Developing Producers Using the Amazon Kinesis Producer Library - Amazon Kinesis Data Streams

Developing Producers Using the Amazon Kinesis Producer Library

An Amazon Kinesis Data Streams producer is an application that puts user data records into a Kinesis data stream (also called data ingestion). The Kinesis Producer Library (KPL) simplifies producer application development, allowing developers to achieve high write throughput to a Kinesis data stream.

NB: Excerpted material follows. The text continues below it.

-0.56, 36.56], [-13.81, 0.27, 36.57], [-12.69, -0.55, 34.51], [-10.39, 0.42, 34.51], [-9.07, -0.56, 32.46], [-13.81, 0.27, 32.46], [-12.64, -0.51, 30.47], [-10.34, 0.45, 30.39], [-9.22, -0.45, 28.17], [-13.88, 0.35, 28.52], [-12.38, -0.55, 26.86], [-10.42, 0.5, 26.05], [-11.14, -4.31, 48.39], [-3.98, 3.63, 49.03], [-3.02, 2.93, 46.88], [-12.81, -3.07, 46.83], [-11.48, -4.05, 44.75], [-4.12, 3.73, 44.78], [-3.02, 2.94, 42.72], [-12.81, -3.06, 42.72], [-11.49, -4.04, 40.67], [-4.14, 3.76, 40.67], [-3.02, 2.94, 38.62], [-12.81, -3.06, 38.62], [-11.49, -4.04, 36.56], [-4.14, 3.76, 36.57], [-3.02, 2.94, 34.51], [-12.81, -3.06, 34.51], [-11.49, -4.04, 32.46], [-4.14, 3.76, 32.46], [-3.02, 2.93, 30.44], [-12.84, -3.02, 30.48], [-11.45, -3.99, 28.5], [-4.09, 3.76, 28.41], [-2.9, 2.9, 26.43], [-12.8, -2.93, 26.51]], "largest_force_eV_per_A": 0.02}, "notes_on_the_results": {"warnings": ["The joined cell has rearranged, moving an atom of As in AlInAs₂ by 1.3 Å, and another search could end elsewhere."]}, "run_times": ["structure search with the learned potential PET-MAD and D3 (243 atoms): 758 s on 16 vCPUs (Intel Xeon).", "r²SCAN+rVV10 potentials and edges of a bulk crystal in our DFT code, 2 runs (4 to 14 atoms): 4 to 5 s each on 16 vCPUs (AMD EPYC).", "HSE06 band edges of a bulk crystal in our DFT code, 2 runs (4 to 14 atoms): 7 to 16 s each on 16 vCPUs (AMD EPYC).", "r²SCAN+rVV10 relaxation of a slab in our DFT code, 5 runs (96 to 243 atoms): 65 to 399 s each on 16 vCPUs (AMD EPYC, Intel Xeon).", "r²SCAN+rVV10 single point of a slab in our DFT code, 5 runs (96 to 243 atoms): 63 to 285 s each on 16 vCPUs (AMD EPYC)."]}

You can monitor the KPL with Amazon CloudWatch. For more information, see Monitoring the Kinesis Producer Library with Amazon CloudWatch.

Note

It is recommended that you upgrade to the latest KPL version. KPL is regularly updated with newer releases that include the latest dependency and security patches, bug fixes, and backward-compatible new features. For more information, see https://github.com/awslabs/amazon-kinesis-producer/releases/.

Role of the KPL

The KPL is an easy-to-use, highly configurable library that helps you write to a Kinesis data stream. It acts as an intermediary between your producer application code and the Kinesis Data Streams API actions. The KPL performs the following primary tasks:

  • Writes to one or more Kinesis data streams with an automatic and configurable retry mechanism

  • Collects records and uses PutRecords to write multiple records to multiple shards per request

  • Aggregates user records to increase payload size and improve throughput

  • Integrates seamlessly with the Kinesis Client Library (KCL) to de-aggregate batched records on the consumer

  • Submits Amazon CloudWatch metrics on your behalf to provide visibility into producer performance

Note that the KPL is different from the Kinesis Data Streams API that is available in the AWS SDKs. The Kinesis Data Streams API helps you manage many aspects of Kinesis Data Streams (including creating streams, resharding, and putting and getting records), while the KPL provides a layer of abstraction specifically for ingesting data. For information about the Kinesis Data Streams API, see the Amazon Kinesis API Reference.

Advantages of Using the KPL

The following list represents some of the major advantages to using the KPL for developing Kinesis Data Streams producers.

The KPL can be used in either synchronous or asynchronous use cases. We suggest using the higher performance of the asynchronous interface unless there is a specific reason to use synchronous behavior. For more information about these two use cases and example code, see Writing to your Kinesis Data Stream Using the KPL.

Performance Benefits

The KPL can help build high-performance producers. Consider a situation where your Amazon EC2 instances serve as a proxy for collecting 100-byte events from hundreds or thousands of low power devices and writing records into a Kinesis data stream. These EC2 instances must each write thousands of events per second to your data stream. To achieve the throughput needed, producers must implement complicated logic, such as batching or multithreading, in addition to retry logic and record de-aggregation at the consumer side. The KPL performs all of these tasks for you.

Consumer-Side Ease of Use

For consumer-side developers using the KCL in Java, the KPL integrates without additional effort. When the KCL retrieves an aggregated Kinesis Data Streams record consisting of multiple KPL user records, it automatically invokes the KPL to extract the individual user records before returning them to the user.

For consumer-side developers who do not use the KCL but instead use the API operation GetRecords directly, a KPL Java library is available to extract the individual user records before returning them to the user.

Producer Monitoring

You can collect, monitor, and analyze your Kinesis Data Streams producers using Amazon CloudWatch and the KPL. The KPL emits throughput, error, and other metrics to CloudWatch on your behalf, and is configurable to monitor at the stream, shard, or producer level.

Asynchronous Architecture

Because the KPL may buffer records before sending them to Kinesis Data Streams, it does not force the caller application to block and wait for a confirmation that the record has arrived at the server before continuing execution. A call to put a record into the KPL always returns immediately and does not wait for the record to be sent or a response to be received from the server. Instead, a Future object is created that receives the result of sending the record to Kinesis Data Streams at a later time. This is the same behavior as asynchronous clients in the AWS SDK.

When Not to Use the KPL

The KPL can incur an additional processing delay of up to RecordMaxBufferedTime within the library (user-configurable). Larger values of RecordMaxBufferedTime results in higher packing efficiencies and better performance. Applications that cannot tolerate this additional delay may need to use the AWS SDK directly. For more information about using the AWS SDK with Kinesis Data Streams, see Developing Producers Using the Amazon Kinesis Data Streams API with the AWS SDK for Java. For more information about RecordMaxBufferedTime and other user-configurable properties of the KPL, see Configuring the Kinesis Producer Library.